Use the passage on the Florida Keys below to answer these questions.
(a) At which mile marker is Sombrero Beach?
(b) About how far off Key Largo was the Spiegel Grove sunk?
(c) Which two features make Anne’s Beach a perfect stop for families?

▶ [PASSAGE PROVIDED]
-=-=-
Sombrero Beach is a popular beach park that is open from sunrise to sunset at mile marker 50. There are facilities on site, and the beach is wheelchair accessible.
Key Largo is the longest island in the Florida Keys and just an hour’s drive from Miami. Stop to visit John Pennekamp Coral Reef State Park, the country’s first underwater preserve and part of the Florida Keys National Marine Sanctuary, which covers 2,900 square nautical miles.
The undersea park, located at mile marker 102.5, is listed on the U.S. National Register of Historic Places. Many come for glass-bottom boat and snorkel tours of Florida’s Coral Reef and dive tours to the Christ of the Deep statue. You can also go paddleboarding, fishing, hiking along marked trails in the mangroves or swimming. There’s 30,000-gallon saltwater aquarium in the visitor’s center.
Experienced divers can dive the Spiegel Grove, a large boat that was intentionally sunk about 6 miles off Key Largo and is now an artificial reef.
Islamorada has been called the Sports Fishing Capital of the World and boasts the largest fleet of fishing charters in the Florida Keys. Fresh fish is readily available at Islamorada’s many waterside restaurants, which range from upscale to casual to funky diners.
Stop by the Florida Keys History & Discovery Center which tells the story of the islands in a series of rotating exhibits.
Anne’s Beach is a locals’ favorite. Its shallow water and boardwalk make it a perfect stop for families or those who want a relaxing day in the sun in Islamorada.
-=-=-
▶ [RECORDS]

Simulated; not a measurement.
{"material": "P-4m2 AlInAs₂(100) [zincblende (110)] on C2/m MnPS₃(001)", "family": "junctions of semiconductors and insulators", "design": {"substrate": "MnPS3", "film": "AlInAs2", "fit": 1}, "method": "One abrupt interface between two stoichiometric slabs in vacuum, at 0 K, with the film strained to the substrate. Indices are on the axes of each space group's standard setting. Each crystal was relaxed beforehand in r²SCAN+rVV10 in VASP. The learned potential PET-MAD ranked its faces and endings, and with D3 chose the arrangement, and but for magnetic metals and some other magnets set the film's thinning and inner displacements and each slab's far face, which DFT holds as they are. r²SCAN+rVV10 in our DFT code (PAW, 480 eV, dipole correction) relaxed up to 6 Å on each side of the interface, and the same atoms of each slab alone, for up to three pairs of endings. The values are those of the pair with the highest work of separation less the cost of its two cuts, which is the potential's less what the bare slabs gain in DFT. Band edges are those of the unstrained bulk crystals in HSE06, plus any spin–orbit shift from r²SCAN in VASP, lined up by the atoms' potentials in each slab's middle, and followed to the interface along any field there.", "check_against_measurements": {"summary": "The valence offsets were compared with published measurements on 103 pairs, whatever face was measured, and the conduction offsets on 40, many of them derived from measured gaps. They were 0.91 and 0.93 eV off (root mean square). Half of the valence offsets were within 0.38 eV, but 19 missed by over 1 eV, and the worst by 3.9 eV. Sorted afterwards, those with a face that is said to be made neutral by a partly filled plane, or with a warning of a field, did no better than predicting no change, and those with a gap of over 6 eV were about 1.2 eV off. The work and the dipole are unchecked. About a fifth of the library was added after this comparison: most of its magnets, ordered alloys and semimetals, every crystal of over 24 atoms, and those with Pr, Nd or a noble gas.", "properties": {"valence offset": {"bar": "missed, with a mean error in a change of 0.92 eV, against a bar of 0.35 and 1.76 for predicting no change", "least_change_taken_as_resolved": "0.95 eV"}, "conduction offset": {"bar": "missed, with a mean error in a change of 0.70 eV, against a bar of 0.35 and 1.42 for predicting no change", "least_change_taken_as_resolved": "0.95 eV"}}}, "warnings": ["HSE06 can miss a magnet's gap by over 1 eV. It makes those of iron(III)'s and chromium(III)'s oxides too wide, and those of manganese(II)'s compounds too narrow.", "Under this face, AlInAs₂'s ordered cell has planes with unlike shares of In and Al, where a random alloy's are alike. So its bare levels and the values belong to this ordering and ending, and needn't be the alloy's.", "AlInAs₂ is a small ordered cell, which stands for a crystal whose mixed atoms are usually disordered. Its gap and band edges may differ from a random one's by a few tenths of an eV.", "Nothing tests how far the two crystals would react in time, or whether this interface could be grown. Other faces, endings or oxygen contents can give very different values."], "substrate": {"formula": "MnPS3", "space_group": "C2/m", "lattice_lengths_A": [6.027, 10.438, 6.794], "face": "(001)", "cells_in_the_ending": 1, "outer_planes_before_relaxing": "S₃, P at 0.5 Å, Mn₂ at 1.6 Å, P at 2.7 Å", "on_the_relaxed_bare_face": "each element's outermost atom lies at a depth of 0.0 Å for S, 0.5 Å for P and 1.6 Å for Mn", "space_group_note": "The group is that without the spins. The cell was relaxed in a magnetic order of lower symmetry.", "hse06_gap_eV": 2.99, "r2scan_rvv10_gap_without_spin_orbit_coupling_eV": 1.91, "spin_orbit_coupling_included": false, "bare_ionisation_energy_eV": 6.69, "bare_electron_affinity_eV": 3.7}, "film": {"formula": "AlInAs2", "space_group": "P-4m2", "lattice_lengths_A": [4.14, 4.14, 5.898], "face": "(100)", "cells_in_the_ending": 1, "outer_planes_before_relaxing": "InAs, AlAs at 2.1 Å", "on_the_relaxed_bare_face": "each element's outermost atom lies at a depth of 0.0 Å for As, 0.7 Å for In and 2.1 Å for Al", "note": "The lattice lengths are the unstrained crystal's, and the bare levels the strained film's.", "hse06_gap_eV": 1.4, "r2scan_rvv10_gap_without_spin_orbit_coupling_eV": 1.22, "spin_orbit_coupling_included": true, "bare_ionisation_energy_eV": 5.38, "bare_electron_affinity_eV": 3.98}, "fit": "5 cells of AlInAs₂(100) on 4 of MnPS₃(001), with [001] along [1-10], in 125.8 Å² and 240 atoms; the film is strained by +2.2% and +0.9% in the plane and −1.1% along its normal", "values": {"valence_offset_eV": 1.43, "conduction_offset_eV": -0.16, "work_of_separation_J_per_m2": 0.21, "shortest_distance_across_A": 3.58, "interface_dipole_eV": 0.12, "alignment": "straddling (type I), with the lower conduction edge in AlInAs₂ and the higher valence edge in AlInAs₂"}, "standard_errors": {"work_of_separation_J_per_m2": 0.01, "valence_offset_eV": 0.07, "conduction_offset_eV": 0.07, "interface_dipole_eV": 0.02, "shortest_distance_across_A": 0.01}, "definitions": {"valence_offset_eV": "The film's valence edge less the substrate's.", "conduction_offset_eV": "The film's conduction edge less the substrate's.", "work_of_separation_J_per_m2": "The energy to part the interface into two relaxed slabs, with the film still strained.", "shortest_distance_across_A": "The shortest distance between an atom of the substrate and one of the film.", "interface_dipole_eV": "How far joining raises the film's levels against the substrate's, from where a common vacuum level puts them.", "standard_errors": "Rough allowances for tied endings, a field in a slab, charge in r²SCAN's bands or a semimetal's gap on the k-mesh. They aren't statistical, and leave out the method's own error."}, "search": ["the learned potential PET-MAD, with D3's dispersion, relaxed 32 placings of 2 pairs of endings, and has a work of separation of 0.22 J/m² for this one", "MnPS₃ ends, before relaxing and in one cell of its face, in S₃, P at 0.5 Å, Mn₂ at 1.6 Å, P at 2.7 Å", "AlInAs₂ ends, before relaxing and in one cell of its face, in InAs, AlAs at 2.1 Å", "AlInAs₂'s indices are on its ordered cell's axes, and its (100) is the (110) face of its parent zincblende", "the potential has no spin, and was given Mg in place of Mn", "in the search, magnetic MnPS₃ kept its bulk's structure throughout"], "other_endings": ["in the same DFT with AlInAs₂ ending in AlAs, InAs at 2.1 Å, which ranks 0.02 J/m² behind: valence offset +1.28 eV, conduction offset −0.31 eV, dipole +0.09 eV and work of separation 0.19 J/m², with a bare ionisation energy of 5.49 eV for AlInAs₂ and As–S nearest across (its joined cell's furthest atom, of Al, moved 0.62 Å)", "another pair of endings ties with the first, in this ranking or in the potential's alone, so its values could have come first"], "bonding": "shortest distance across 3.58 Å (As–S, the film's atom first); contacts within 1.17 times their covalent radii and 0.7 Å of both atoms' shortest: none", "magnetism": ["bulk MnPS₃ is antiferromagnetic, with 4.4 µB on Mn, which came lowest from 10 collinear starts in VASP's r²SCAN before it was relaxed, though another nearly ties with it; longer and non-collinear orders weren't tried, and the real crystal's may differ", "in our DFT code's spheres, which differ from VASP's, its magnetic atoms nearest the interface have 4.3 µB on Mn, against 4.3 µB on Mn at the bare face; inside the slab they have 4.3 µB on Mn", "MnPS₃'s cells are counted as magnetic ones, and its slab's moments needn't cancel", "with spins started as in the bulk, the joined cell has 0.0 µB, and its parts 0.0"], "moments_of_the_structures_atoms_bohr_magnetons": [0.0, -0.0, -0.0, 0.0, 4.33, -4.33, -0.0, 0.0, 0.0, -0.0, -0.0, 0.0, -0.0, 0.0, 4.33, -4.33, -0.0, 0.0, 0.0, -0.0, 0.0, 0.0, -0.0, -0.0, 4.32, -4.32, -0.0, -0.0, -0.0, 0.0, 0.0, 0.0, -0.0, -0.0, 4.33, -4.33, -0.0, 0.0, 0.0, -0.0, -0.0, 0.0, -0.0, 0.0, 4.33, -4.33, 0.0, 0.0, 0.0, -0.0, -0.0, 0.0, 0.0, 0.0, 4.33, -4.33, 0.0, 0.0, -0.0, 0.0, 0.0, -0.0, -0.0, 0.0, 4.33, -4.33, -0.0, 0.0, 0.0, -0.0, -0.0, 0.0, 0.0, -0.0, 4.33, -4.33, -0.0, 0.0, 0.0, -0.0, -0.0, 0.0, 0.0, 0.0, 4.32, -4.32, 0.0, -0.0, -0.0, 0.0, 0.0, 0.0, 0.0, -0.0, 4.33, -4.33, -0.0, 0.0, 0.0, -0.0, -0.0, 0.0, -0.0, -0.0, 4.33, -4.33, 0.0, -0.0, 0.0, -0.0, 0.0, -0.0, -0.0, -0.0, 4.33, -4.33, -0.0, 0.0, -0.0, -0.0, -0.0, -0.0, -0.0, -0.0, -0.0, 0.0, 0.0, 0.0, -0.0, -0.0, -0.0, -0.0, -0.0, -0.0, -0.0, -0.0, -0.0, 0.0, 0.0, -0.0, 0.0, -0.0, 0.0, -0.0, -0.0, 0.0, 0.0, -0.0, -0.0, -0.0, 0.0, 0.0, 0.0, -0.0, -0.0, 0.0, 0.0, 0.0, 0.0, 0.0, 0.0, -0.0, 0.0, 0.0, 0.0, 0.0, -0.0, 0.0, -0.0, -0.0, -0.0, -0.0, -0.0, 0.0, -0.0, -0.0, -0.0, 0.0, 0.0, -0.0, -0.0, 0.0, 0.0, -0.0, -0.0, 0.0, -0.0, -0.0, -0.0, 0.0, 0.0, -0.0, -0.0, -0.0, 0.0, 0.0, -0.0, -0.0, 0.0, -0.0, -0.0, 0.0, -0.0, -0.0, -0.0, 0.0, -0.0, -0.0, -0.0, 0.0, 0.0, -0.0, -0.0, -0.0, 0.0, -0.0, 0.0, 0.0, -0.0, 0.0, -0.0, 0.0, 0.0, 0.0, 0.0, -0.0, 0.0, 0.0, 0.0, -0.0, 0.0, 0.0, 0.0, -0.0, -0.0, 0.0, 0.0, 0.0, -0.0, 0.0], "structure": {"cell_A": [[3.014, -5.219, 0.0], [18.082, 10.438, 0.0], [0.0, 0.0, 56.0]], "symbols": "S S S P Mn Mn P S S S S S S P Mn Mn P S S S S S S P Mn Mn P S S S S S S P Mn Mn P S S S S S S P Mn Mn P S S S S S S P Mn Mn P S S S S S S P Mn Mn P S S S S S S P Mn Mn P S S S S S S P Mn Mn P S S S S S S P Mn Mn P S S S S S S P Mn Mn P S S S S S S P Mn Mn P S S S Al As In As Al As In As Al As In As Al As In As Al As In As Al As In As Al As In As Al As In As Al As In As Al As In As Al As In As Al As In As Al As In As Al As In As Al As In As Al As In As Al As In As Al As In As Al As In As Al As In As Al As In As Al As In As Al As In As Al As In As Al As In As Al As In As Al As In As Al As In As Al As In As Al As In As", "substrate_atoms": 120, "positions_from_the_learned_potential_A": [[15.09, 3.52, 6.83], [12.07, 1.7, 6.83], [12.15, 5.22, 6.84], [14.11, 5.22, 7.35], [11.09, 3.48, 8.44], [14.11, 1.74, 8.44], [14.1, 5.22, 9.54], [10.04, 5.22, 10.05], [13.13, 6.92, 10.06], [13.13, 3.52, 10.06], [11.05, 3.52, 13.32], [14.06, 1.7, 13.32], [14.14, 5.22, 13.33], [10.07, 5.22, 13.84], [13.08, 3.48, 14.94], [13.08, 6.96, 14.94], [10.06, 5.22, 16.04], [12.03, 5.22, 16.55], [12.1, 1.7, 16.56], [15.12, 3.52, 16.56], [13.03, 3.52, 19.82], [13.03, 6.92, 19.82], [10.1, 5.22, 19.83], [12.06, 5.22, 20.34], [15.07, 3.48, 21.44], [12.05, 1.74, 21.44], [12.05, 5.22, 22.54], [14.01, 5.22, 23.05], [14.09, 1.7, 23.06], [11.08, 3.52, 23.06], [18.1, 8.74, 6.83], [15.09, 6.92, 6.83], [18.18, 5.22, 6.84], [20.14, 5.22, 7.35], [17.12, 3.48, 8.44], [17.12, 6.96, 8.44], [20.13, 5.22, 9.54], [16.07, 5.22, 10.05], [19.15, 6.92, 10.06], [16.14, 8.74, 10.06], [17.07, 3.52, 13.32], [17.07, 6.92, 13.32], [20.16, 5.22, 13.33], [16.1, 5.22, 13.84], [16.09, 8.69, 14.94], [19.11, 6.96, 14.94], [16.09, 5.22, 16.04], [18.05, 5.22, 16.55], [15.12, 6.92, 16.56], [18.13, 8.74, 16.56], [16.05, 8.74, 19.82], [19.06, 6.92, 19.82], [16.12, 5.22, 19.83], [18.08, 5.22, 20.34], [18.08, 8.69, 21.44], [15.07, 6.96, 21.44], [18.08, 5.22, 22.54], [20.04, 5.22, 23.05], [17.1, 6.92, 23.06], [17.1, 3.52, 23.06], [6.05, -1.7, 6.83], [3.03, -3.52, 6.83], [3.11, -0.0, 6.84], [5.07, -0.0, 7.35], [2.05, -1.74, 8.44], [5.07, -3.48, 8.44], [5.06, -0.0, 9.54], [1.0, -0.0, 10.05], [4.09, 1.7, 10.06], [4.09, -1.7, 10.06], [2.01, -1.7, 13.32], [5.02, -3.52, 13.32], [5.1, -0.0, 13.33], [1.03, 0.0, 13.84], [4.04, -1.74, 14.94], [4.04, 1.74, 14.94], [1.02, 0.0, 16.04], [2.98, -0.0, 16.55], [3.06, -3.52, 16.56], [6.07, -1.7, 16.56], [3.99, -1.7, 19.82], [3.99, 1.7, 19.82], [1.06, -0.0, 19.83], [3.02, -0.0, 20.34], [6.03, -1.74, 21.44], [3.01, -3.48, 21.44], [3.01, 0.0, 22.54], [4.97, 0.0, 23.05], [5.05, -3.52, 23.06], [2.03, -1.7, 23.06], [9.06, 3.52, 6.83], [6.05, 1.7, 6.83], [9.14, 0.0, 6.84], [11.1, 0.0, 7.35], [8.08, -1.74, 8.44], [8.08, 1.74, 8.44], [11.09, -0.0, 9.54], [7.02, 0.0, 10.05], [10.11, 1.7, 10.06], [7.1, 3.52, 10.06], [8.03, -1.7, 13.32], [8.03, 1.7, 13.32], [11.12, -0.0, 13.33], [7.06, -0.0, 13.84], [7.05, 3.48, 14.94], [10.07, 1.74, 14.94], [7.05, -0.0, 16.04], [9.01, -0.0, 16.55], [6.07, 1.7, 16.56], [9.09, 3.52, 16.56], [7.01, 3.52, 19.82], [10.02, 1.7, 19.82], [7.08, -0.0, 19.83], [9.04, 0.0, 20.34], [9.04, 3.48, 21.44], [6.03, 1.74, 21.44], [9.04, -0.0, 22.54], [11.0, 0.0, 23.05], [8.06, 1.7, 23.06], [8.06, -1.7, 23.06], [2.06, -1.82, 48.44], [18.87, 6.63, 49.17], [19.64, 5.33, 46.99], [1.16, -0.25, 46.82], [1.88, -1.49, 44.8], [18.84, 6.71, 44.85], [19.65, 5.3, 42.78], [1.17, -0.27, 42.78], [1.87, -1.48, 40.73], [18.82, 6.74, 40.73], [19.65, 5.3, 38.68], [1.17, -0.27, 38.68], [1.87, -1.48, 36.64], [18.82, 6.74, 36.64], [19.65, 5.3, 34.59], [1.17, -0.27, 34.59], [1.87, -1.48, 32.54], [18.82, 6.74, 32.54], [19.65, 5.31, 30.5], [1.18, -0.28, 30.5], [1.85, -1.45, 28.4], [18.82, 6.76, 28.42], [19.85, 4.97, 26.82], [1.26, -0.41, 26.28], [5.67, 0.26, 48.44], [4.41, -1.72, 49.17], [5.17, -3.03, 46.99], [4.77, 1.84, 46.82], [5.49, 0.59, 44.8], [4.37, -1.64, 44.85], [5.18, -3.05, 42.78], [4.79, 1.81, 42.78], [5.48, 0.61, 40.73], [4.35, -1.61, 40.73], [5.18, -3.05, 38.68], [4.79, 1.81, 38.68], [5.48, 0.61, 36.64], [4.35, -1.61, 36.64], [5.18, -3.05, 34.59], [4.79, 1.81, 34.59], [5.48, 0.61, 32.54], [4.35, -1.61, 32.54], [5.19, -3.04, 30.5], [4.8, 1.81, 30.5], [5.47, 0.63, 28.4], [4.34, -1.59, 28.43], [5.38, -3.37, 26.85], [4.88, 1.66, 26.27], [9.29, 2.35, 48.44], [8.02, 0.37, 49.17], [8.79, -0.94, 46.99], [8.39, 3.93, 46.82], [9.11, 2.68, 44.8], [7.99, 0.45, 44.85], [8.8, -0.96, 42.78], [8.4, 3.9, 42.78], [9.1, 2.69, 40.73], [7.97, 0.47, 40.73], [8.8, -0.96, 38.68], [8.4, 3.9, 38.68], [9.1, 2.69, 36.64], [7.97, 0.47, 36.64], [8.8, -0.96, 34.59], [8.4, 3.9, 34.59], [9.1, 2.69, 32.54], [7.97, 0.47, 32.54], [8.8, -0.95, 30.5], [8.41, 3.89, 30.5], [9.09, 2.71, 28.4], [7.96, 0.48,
-=-=-
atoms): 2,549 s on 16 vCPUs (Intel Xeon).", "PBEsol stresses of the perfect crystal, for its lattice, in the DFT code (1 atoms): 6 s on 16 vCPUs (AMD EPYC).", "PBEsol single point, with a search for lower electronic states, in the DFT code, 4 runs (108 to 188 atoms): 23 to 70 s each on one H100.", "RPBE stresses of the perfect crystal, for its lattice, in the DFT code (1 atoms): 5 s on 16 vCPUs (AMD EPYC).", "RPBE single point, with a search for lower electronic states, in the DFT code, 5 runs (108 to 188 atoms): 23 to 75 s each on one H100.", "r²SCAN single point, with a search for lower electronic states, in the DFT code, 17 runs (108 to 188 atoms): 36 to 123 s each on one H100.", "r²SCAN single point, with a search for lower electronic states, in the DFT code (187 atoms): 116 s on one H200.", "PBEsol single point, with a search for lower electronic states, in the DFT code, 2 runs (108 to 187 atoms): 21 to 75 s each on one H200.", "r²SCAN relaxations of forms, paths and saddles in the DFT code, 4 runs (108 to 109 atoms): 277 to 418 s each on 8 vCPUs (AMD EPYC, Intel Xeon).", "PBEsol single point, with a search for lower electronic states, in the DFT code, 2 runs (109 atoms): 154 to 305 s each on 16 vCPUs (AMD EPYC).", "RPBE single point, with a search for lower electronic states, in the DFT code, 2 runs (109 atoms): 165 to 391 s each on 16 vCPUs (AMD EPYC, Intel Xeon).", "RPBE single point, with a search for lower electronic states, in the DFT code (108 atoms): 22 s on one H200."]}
-=-=-
▶ [OUTPUT BELOW]
(a) Mile marker 50.
(b) About 6 miles.
(c) Its shallow water and its boardwalk.